The Philippines froze prices for basic goods to prevent gouging in an area cut off by the country’s biggest earthquake in a year, as the death toll from the temblor rose to 107.
Rescue crews were searching for survivors in the central Visayas region after yesterday’s magnitude-7.2 earthquake. At least 276 people were hurt and authorities have recorded more than 820 aftershocks, Reynaldo Balido, spokesman for the Office of Civil Defense, said in a televised briefing in Manila today.
The earthquake posed a new test for crisis managers in the Philippines only weeks after heavy rains from a typhoon caused flooding and landslides. The Philippines was the country most affected by natural disasters in 2012, according a study by the Center for Research on the Epidemiology of Disasters.
Authorities will need as long as four weeks to repair as many as 14 bridges damaged by the quake in Bohol province, Public Works Secretary Rogelio Singson told Aquino. Prices of basic goods were frozen though sufficient supplies remain, Local Government Secretary Mar Roxas said in the meeting.
“We’ll be monitoring everybody’s compliance,” President Benigno Aquino told a televised meeting today in the Bohol capital of Tagbilaran. “There are sufficient funds available, there’s sufficient food and materials.”
State of Emergency
A state of emergency was declared in Bohol and Cebu provinces, prompting schools to close until officials determine the safety of buildings and bridges.
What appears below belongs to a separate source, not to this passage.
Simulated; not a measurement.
{"material": "amorphous Al₀.₉Sn₀.₁O₁.₅₅ on 4H-SiC", "family": "amorphous insulators on GaN and silicon carbide", "design": {"channel": "4H-SiC", "host": "Al", "guest": "Sn", "share": 0.1, "nitrogen": 0}, "what": "one cell of amorphous Al₀.₉Sn₀.₁O₁.₅₅", "formula": "Al44Sn5O76", "method": "Quenched from the melt with the learned potential PET-MAD, which also gave the vibrations, and relaxed with its cell in r²SCAN (our DFT code). The gap with vibrations is from one snapshot, so its difference from the gap at rest is noisy. A gap is at Γ. It passes over one filled level for every 20 anions, and up to as many empty ones that are spread over fewer than ten atoms. The optical permittivity is from r²SCAN in VASP.", "check_against_measurements": {"summary": "Barriers for holes were compared with 18 photoemission values from three groups, mostly of simple oxides on GaN. A change of insulator within one group's values was 0.63 eV off, against 1.03 eV for predicting no change, but among the metal oxides alone it was hardly better than predicting no change. Barriers for electrons failed the same check (1.6 eV off, no better than no change), and oxynitrides, the interface's own dipole and the other properties are unchecked.", "properties": {"barrier for holes": {"bar": "missed, with an error in a change of 0.63 eV, where 0.5 was allowed and predicting no change gives 1.03", "least_change_taken_as_resolved": "0.65 eV"}}, "failed": {"barrier for electrons": "an error in a change of 1.63 eV, against a bar of 0.50 and 1.60 for predicting no change"}}, "known_limit": "Against 12 measured cases on GaN and SiC, ten of this method's conduction edges were within about 0.8 eV, as often high as low. MgO's was about 3 eV too low, and that of an oxide of Al and Ti 1.5 eV too high. So a change in the barrier for electrons between insulators was no better than predicting none.", "caveats": ["By our own rule, a cell is partly crystallised if its cations' strongest Bragg peak is over half a perfect crystal's. Glassy ones have 0.15 to 0.4 of it, and some lie between.", "The hybrid's gaps of these glasses can miss those of real films by about 2 eV either way. Silica's is 9.9 eV against a measured 8.9 (Afanas'ev and Stesmans, 2000), and MgO's barriers on GaN are 2.3 eV for holes and 0.1 for electrons, against a measured 1.2 and 2.8 (Supardan and colleagues, 2019)."], "quench_ps": 13.8, "partly_crystallised": false, "gap_ev": {"r2scan": 3.118, "hse06": 4.203, "dielectric_dependent_pbe0": 6.222, "dielectric_dependent_pbe0_with_vibrations": 6.127}, "cations": {"Al": {"anions_around": 4.341, "median_bond_angstrom": 1.8}, "Sn": {"anions_around": 5.6, "median_bond_angstrom": 2.079}}, "largest_force_left_ev_angstrom": 0.024, "structure_from_learned_potential": {"lattice_angstrom": [[11.785, 0.0, 0.0], [0.0, 11.785, 0.0], [0.0, 0.0, 11.785]], "sites_fractional": [["O", 0.2414, 0.5345, 0.0299], ["O", 0.1461, 0.7682, 0.6902], ["O", 0.4378, 0.7634, 0.3855], ["O", 0.701, 0.3033, 0.1362], ["O", 0.381, 0.1097, 0.2156], ["O", 0.6766, 0.5259, 0.14], ["O", 0.3767, 0.0543, 0.8303], ["Al", 0.6504, 0.9615, 0.9515], ["O", 0.3044, 0.8042, 0.953], ["O", 0.7795, 0.0883, 0.2475], ["O", 0.5839, 0.6243, 0.5108], ["O", 0.7219, 0.8144, 0.0707], ["O", 0.9905, 0.5178, 0.9869], ["O", 0.906, 0.0396, 0.421], ["Al", 0.0247, 0.5098, 0.5941], ["O", 0.9299, 0.4045, 0.1914], ["Al", 0.9799, 0.6702, 0.9883], ["Al", 0.4451, 0.1573, 0.3465], ["Sn", 0.7738, 0.4248, 0.2516], ["Al", 0.6762, 0.6001, 0.3883], ["O", 0.6471, 0.4315, 0.643], ["Al", 0.4388, 0.6363, 0.4635], ["Al", 0.2793, 0.9512, 0.9426], ["Al", 0.6524, 0.0248, 0.5563], ["Al", 0.6527, 0.6765, 0.0922], ["Sn", 0.107, 0.8778, 0.389], ["Al", 0.9182, 0.2677, 0.7044], ["O", 0.649, 0.7076, 0.2923], ["O", 0.1693, 0.9667, 0.8368], ["Al", 0.6774, 0.1604, 0.1677], ["Al", 0.9044, 0.6979, 0.2827], ["Al", 0.4507, 0.7853, 0.994], ["O", 0.443, 0.2824, 0.4341], ["O", 0.0287, 0.3586, 0.6273], ["Al", 0.1242, 0.6578, 0.7877], ["Sn", 0.9458, 0.3096, 0.4798], ["Al", 0.4892, 0.4082, 0.3432], ["O", 0.6753, 0.1769, 0.5269], ["O", 0.5412, 0.4192, 0.9626], ["O", 0.7759, 0.9982, 0.6402], ["Al", 0.7916, 0.495, 0.6624], ["O", 0.3889, 0.9581, 0.064], ["Al", 0.7662, 0.6316, 0.8457], ["O", 0.0462, 0.5405, 0.7497], ["Sn", 0.1109, 0.4771, 0.1033], ["O", 0.4243, 0.6403, 0.9574], ["Al", 0.676, 0.2793, 0.6443], ["O", 0.8213, 0.5834, 0.3328], ["O", 0.2582, 0.8995, 0.2763], ["O", 0.0916, 0.3071, 0.0771], ["Al", 0.582, 0.404, 0.0996], ["Al", 0.0393, 0.0214, 0.0985], ["O", 0.6527, 0.6298, 0.9435], ["Al", 0.5935, 0.5701, 0.6512], ["Al", 0.2229, 0.7172, 0.5707], ["O", 0.1886, 0.2315, 0.8595], ["O", 0.5143, 0.7392, 0.125], ["O", 0.0036, 0.1029, 0.963], ["O", 0.9718, 0.9735, 0.7453], ["Al", 0.2842, 0.9985, 0.171], ["O", 0.8453, 0.839, 0.2676], ["O", 0.3002, 0.1892, 0.6068], ["Al", 0.7496, 0.0659, 0.7752], ["Al", 0.5282, 0.7816, 0.2657], ["O", 0.7114, 0.6335, 0.7081], ["O", 0.9931, 0.1351, 0.1837], ["O", 0.8779, 0.7125, 0.895], ["O", 0.0374, 0.9542, 0.2532], ["Al", 0.8065, 0.9666, 0.3323], ["Al", 0.2546, 0.0788, 0.5124], ["O", 0.777, 0.2089, 0.7498], ["O", 0.8229, 0.346, 0.6063], ["O", 0.6156, 0.0562, 0.0776], ["O", 0.6889, 0.9895, 0.4181], ["O", 0.529, 0.9998, 0.6268], ["Al", 0.1016, 0.9127, 0.6944], ["O", 0.2468, 0.8311, 0.4767], ["O", 0.6396, 0.4549, 0.362], ["Al", 0.3575, 0.5452, 0.6994], ["O", 0.1854, 0.0118, 0.0639], ["Al", 0.4135, 0.2902, 0.5908], ["O", 0.0347, 0.7146, 0.3562], ["O", 0.262, 0.6019, 0.7975], ["Al", 0.9208, 0.0141, 0.583], ["O", 0.524, 0.2289, 0.6809], ["O", 0.6148, 0.0635, 0.8371], ["O", 0.0383, 0.2448, 0.3506], ["Al", 0.022, 0.0922, 0.3318], ["O", 0.4928, 0.5678, 0.7579], ["Al", 0.0905, 0.5703, 0.3842], ["O", 0.7957, 0.9884, 0.8962], ["O", 0.1405, 0.5264, 0.2552], ["Al", 0.492, 0.0187, 0.1526], ["O", 0.1395, 0.6011, 0.5266], ["O", 0.8083, 0.2867, 0.367], ["Al", 0.0661, 0.2357, 0.9392], ["O", 0.8246, 0.4899, 0.8135], ["O", 0.0226, 0.9021, 0.5476], ["O", 0.9327, 0.6973, 0.1311], ["O", 0.9726, 0.3117, 0.8463], ["O", 0.3785, 0.0433, 0.4327], ["O", 0.3653, 0.4194, 0.6315], ["O", 0.4874, 0.3652, 0.2046], ["O", 0.0079, 0.4617, 0.4384], ["Al", 0.7166, 0.1594, 0.3835], ["Al", 0.5015, 0.084, 0.7447], ["O", 0.9579, 0.9095, 0.0329], ["Al", 0.9643, 0.4618, 0.8493], ["Al", 0.5275, 0.5506, 0.9049], ["O", 0.9551, 0.1613, 0.5988], ["Al", 0.8589, 0.8306, 0.1122], ["O", 0.4095, 0.5221, 0.3833], ["O", 0.2015, 0.0069, 0.6313], ["O", 0.1469, 0.0563, 0.4119], ["Al", 0.2739, 0.651, 0.9457], ["O", 0.5487, 0.8639, 0.9236], ["O", 0.8904, 0.569, 0.5876], ["Sn", 0.2376, 0.1153, 0.7585], ["Al", 0.369, 0.897, 0.379], ["Al", 0.005, 0.2791, 0.2042], ["O", 0.357, 0.655, 0.5895], ["O", 0.1127, 0.7007, 0.9286], ["Al", 0.9457, 0.9811, 0.8945], ["O", 0.4945, 0.9267, 0.2698], ["O", 0.5875, 0.1626, 0.2947]]}, "structure_after_r2scan": {"lattice_angstrom": [[12.287, -0.411, 0.367], [-0.411, 11.489, 0.07], [0.367, 0.07, 11.569]], "sites_fractional": [["O", 0.2151, 0.5129, 0.0109], ["O", 0.1506, 0.7657, 0.6866], ["O", 0.4415, 0.7756, 0.401], ["O", 0.7006, 0.3039, 0.1348], ["O", 0.3914, 0.1137, 0.1968], ["O", 0.6694, 0.5228, 0.1483], ["O", 0.3738, 0.047, 0.8321], ["Al", 0.6571, 0.9428, 0.9617], ["O", 0.3054, 0.792, 0.9482], ["O", 0.7836, 0.0967, 0.2463], ["O", 0.5849, 0.6299, 0.5186], ["O", 0.7149, 0.8232, 0.0719], ["O", 0.9721, 0.5203, 0.9867], ["O", 0.917, 0.0274, 0.4173], ["Al", 0.0213, 0.5197, 0.5914], ["O", 0.9234, 0.4028, 0.1905], ["Al", 0.9712, 0.6762, 0.986], ["Al", 0.4536, 0.1837, 0.3219], ["Sn", 0.7709, 0.4287, 0.2537], ["Al", 0.6691, 0.6062, 0.3862], ["O", 0.6526, 0.4308, 0.6471], ["Al", 0.4469, 0.642, 0.4724], ["Al", 0.279, 0.9397, 0.9319], ["Al", 0.6601, 0.012, 0.5651], ["Al", 0.6398, 0.6776, 0.1051], ["Sn", 0.1192, 0.8829, 0.3892], ["Al", 0.9134, 0.2698, 0.7], ["O", 0.6401, 0.7098, 0.2834], ["O", 0.1732, 0.9561, 0.8313], ["Al", 0.6831, 0.1542, 0.168], ["Al", 0.906, 0.7091, 0.2863], ["Al", 0.4418, 0.7837, 0.005], ["O", 0.4563, 0.2862, 0.4421], ["O", 0.0227, 0.3646, 0.6149], ["Al", 0.1315, 0.6554, 0.7923], ["Sn", 0.938, 0.3129, 0.4722], ["Al", 0.497, 0.4132, 0.3547], ["O", 0.6812, 0.1701, 0.5367], ["O", 0.531, 0.4129, 0.9782], ["O", 0.779, 0.9886, 0.6443], ["Al", 0.7931, 0.5034, 0.6644], ["O", 0.3906, 0.9434, 0.06], ["Al", 0.7607, 0.6306, 0.8555], ["O", 0.0452, 0.5416, 0.7498], ["Sn", 0.0829, 0.4803, 0.101], ["O", 0.4149, 0.6286, 0.9743], ["Al", 0.6805, 0.2769, 0.6508], ["O", 0.8107, 0.5942, 0.3365], ["O", 0.2666, 0.8993, 0.2752], ["O", 0.0694, 0.3077, 0.0659], ["Al", 0.5831, 0.3915, 0.1085], ["Al", 0.0512, 0.0131, 0.0905], ["O", 0.6442, 0.6276, 0.9536], ["Al", 0.5966, 0.5667, 0.6598], ["Al", 0.2288, 0.716, 0.5664], ["O", 0.1877, 0.2406, 0.8438], ["O", 0.5055, 0.7347, 0.1337], ["O", 0.0147, 0.0977, 0.9543], ["O", 0.9752, 0.9665, 0.7433], ["Al", 0.2879, 0.9996, 0.1624], ["O", 0.8456, 0.8451, 0.2624], ["O", 0.3122, 0.1965, 0.6106], ["Al", 0.7488, 0.0615, 0.7788], ["Al", 0.5253, 0.7869, 0.2716], ["O", 0.7129, 0.6329, 0.7154], ["O", 0.9925, 0.1198, 0.1788], ["O", 0.8652, 0.7191, 0.9096], ["O", 0.062, 0.9526, 0.2481], ["Al", 0.8131, 0.9734, 0.3305], ["Al", 0.259, 0.0957, 0.5047], ["O", 0.7743, 0.21, 0.7546], ["O", 0.8232, 0.3525, 0.6067], ["O", 0.6207, 0.0516, 0.0768], ["O", 0.6965, 0.9868, 0.4207], ["O", 0.5357, 0.9844, 0.6357], ["Al", 0.1015, 0.9096, 0.6893], ["O", 0.2503, 0.8389, 0.4767], ["O", 0.6394, 0.4537, 0.3703], ["Al", 0.3651, 0.5476, 0.7052], ["O", 0.1959, 0.0077, 0.0543], ["Al", 0.4336, 0.2889, 0.599], ["O", 0.0303, 0.7242, 0.3549], ["O", 0.2614, 0.5983, 0.7973], ["Al", 0.9248, 0.006, 0.5834], ["O", 0.5293, 0.2226, 0.6906], ["O", 0.6169, 0.0508, 0.8421], ["O", 0.0256, 0.2475, 0.3391], ["Al", 0.0336, 0.0901, 0.3272], ["O", 0.4928, 0.5731, 0.769], ["Al", 0.0841, 0.5828, 0.3748], ["O", 0.7971, 0.9887, 0.8994], ["O", 0.1335, 0.55, 0.2395], ["Al", 0.4902, 0.016, 0.1409], ["O", 0.1413, 0.6037, 0.5132], ["O", 0.8015, 0.2917, 0.3681], ["Al", 0.0652, 0.2408, 0.9246], ["O", 0.8202, 0.4909, 0.8187], ["O", 0.0289, 0.9005, 0.5462], ["O", 0.9213, 0.6953, 0.1327], ["O", 0.968, 0.3102, 0.8407], ["O", 0.3773, 0.0602, 0.4208], ["O", 0.4007, 0.4282, 0.6297], ["O", 0.4904, 0.336, 0.2256], ["O", 0.9916, 0.4747, 0.4288], ["Al", 0.7088, 0.1573, 0.3868], ["Al", 0.5077, 0.071, 0.7543], ["O", 0.9581, 0.9039, 0.0293], ["Al", 0.9527, 0.4622, 0.8496], ["Al", 0.5195, 0.5482, 0.9188], ["O", 0.9444, 0.1614, 0.594], ["Al", 0.8491, 0.8248, 0.1057], ["O", 0.4317, 0.537, 0.3726], ["O", 0.1961, 0.0179, 0.6245], ["O", 0.1547, 0.074, 0.4056], ["Al", 0.2766, 0.6367, 0.9468], ["O", 0.5516, 0.8488, 0.9279], ["O", 0.8994, 0.5853, 0.5975], ["Sn", 0.2441, 0.1131, 0.7599], ["Al", 0.3718, 0.9072, 0.3779], ["Al", 0.9828, 0.2672, 0.1944], ["O", 0.3527, 0.6538, 0.5914], ["O", 0.1039, 0.7059, 0.9297], ["Al", 0.9407, 0.9789, 0.8929], ["O", 0.4936, 0.9319, 0.2659], ["O", 0.5942, 0.1569, 0.298]]}, "run_times": ["r²SCAN and HSE06 on the channel's crystal in our DFT code (8 atoms): 8 s on 16 vCPUs (Intel Xeon).", "melt, quench and vibrations of the glass with PET-MAD, 6 runs (125 atoms): 1,728 to 5,541 s each on 4 vCPUs (AMD EPYC, Intel Xeon).", "r²SCAN relaxation of the glass in our DFT code, 6 runs (125 atoms): 141 to 239 s each on 16 vCPUs (AMD EPYC).", "levels of the glass in our DFT code, once with HSE06 and twice with dielectric-dependent PBE0, 6 runs (125 atoms): 172 to 336 s each on 16 vCPUs (AMD EPYC, Intel Xeon).", "melt and quench of the insulator on the channel with PET-MAD, 10 runs (292 atoms): 1,385 to 2,320 s each on 16 vCPUs (AMD EPYC).", "r²SCAN relaxation of the stack in our DFT code, 10 runs (388 atoms): 195 to 873 s each on 16 vCPUs (AMD EPYC, Intel Xeon)."]}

Renato Solidum, director of the Philippine Institute of Volcanology and Seismology, said at the briefing in Tagbilaran attended by Aquino that people should avoid damaged houses and areas prone to landslides.
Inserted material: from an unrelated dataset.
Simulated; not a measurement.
{"formula": "MgHgZn2S4", "space_group": "I-42m", "property": "infrared spectrum", "method": {"name": "r²SCAN, from the harmonic vibrations at Γ and the Born charges", "program": "dft", "known_error": "In our tests of r²SCAN on 200 measured infrared and Raman lines of 41 crystals, half of the frequencies were within 1.6% and nine in ten within 7%, soft ones worst, but no intensity was compared with a measurement."}, "notes": ["By symmetry, the optical modes are 2A1 + 2B1, seen in Raman spectra alone; 4B2 + 6E, seen in both Raman and infrared spectra; and A2, seen in neither.", "Only a few kinds of bond are examined in naming a mode's motion, so it may also stretch others.", "The lines are at their harmonic, transverse frequencies. Stability away from Γ wasn't calculated. Intensities are areas, averaged over directions and for a mole of the formula as it's written. A relative one has the largest as 100, and is null where symmetry forbids the line. Brackets give the direction of the field that is absorbed. Only the main shares of the kinetic energy are given.", "The values leave out spin–orbit coupling.", "The remaining notes are on the crystal's structure and ground state.", "The gap in r²SCAN is typically 20 to 30% too narrow, by our tests."], "values": {"infrared_active_lines": 10, "strongest_line_cm-1": 258, "its_intensity_km_per_mol": 937, "total_intensity_km_per_mol": 2562, "highest_polar_longitudinal_frequency_cm-1": 400, "lines": [{"frequency_cm-1": 53, "symmetry": "E (⊥ c)", "relative_intensity": 1, "raman_active": true, "kinetic_energy": "Hg 49%, Zn 37%"}, {"frequency_cm-1": 69, "symmetry": "B2 (∥ c)", "relative_intensity": 2, "raman_active": true, "kinetic_energy": "Hg 51%, S 22%"}, {"frequency_cm-1": 97, "symmetry": "B1", "relative_intensity": null, "raman_active": true, "kinetic_energy": "Zn 89%"}, {"frequency_cm-1": 122, "symmetry": "E (⊥ c)", "relative_intensity": 3, "raman_active": true, "kinetic_energy": "Zn 53%, S 27%, Mg 20%"}, {"frequency_cm-1": 186, "symmetry": "E (⊥ c)", "relative_intensity": 14, "raman_active": true, "kinetic_energy": "Zn 50%, S 28%"}, {"frequency_cm-1": 222, "symmetry": "B2 (∥ c)", "relative_intensity": 10, "raman_active": true, "kinetic_energy": "Zn 55%, S 24%, Mg 18%"}, {"frequency_cm-1": 258, "symmetry": "E (⊥ c)", "relative_intensity": 100, "raman_active": true, "kinetic_energy": "S 70%, Zn 17%", "motion": "stretches Zn–S"}, {"frequency_cm-1": 263, "symmetry": "B2 (∥ c)", "relative_intensity": 52, "raman_active": true, "kinetic_energy": "S 81%"}, {"frequency_cm-1": 276, "symmetry": "A1", "relative_intensity": null, "raman_active": true, "kinetic_energy": "S 100%"}, {"frequency_cm-1": 284, "symmetry": "E (⊥ c)", "relative_intensity": 20, "raman_active": true, "kinetic_energy": "S 84%, Zn 15%", "motion": "stretches Zn–S"}, {"frequency_cm-1": 291, "symmetry": "A2", "relative_intensity": null, "raman_active": false, "kinetic_energy": "S 100%", "motion": "stretches Zn–S"}, {"frequency_cm-1": 301, "symmetry": "B1", "relative_intensity": null, "raman_active": true, "kinetic_energy": "S 89%", "motion": "stretches Zn–S"}, {"frequency_cm-1": 307, "symmetry": "A1", "relative_intensity": null, "raman_active": true, "kinetic_energy": "S 100%"}, {"frequency_cm-1": 343, "symmetry": "E (⊥ c)", "relative_intensity": 44, "raman_active": true, "kinetic_energy": "S 51%, Mg 49%", "motion": "stretches Mg–S"}, {"frequency_cm-1": 375, "symmetry": "B2 (∥ c)", "relative_intensity": 26, "raman_active": true, "kinetic_energy": "Mg 54%, S 46%", "motion": "stretches Mg–S"}]}, "structure": {"cell": {"a": 5.544, "c": 11.337}, "sites": [["Mg", "2a", 0, 0, 0], ["Hg", "2b", 0, 0, 0.5], ["Zn", "4d", 0, 0.5, 0.25], ["S", "8i", 0.2406, 0.2406, 0.1358]], "relaxed_in": "r²SCAN", "starting_structure": "a calculated one from the Alexandria database"}, "ground_state": {"method": "r²SCAN", "program": "dft", "energy_above_hull_meV_per_atom": 31, "magnetic_order": "none"}, "notes_on_the_results": {"notes": ["The Born charges, as means over directions and each element's atoms, are 1.96 for Mg, 2.40 for Hg, 2.05 for Zn and −2.11 for S."]}, "run_times": {"this_property": ["r²SCAN DFPT Γ-point phonons, permittivity and Born charges with their ground state (8 atoms, 5×5×5 k-mesh, further k-points of its own for the field's response): 35 s on 16 vCPUs (AMD EPYC)."]}}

Yesterday’s quake was the strongest since a magnitude-7.6 temblor struck near Surigao City in the south of the country in August 2012. An earthquake also killed more than 1,500 people in Baguio City on the main island of Luzon in July 1990.
The Philippines topped the list of 10 countries most affected by natural disasters last year, with 2,360 deaths, according to the report by the Brussels-based research institute.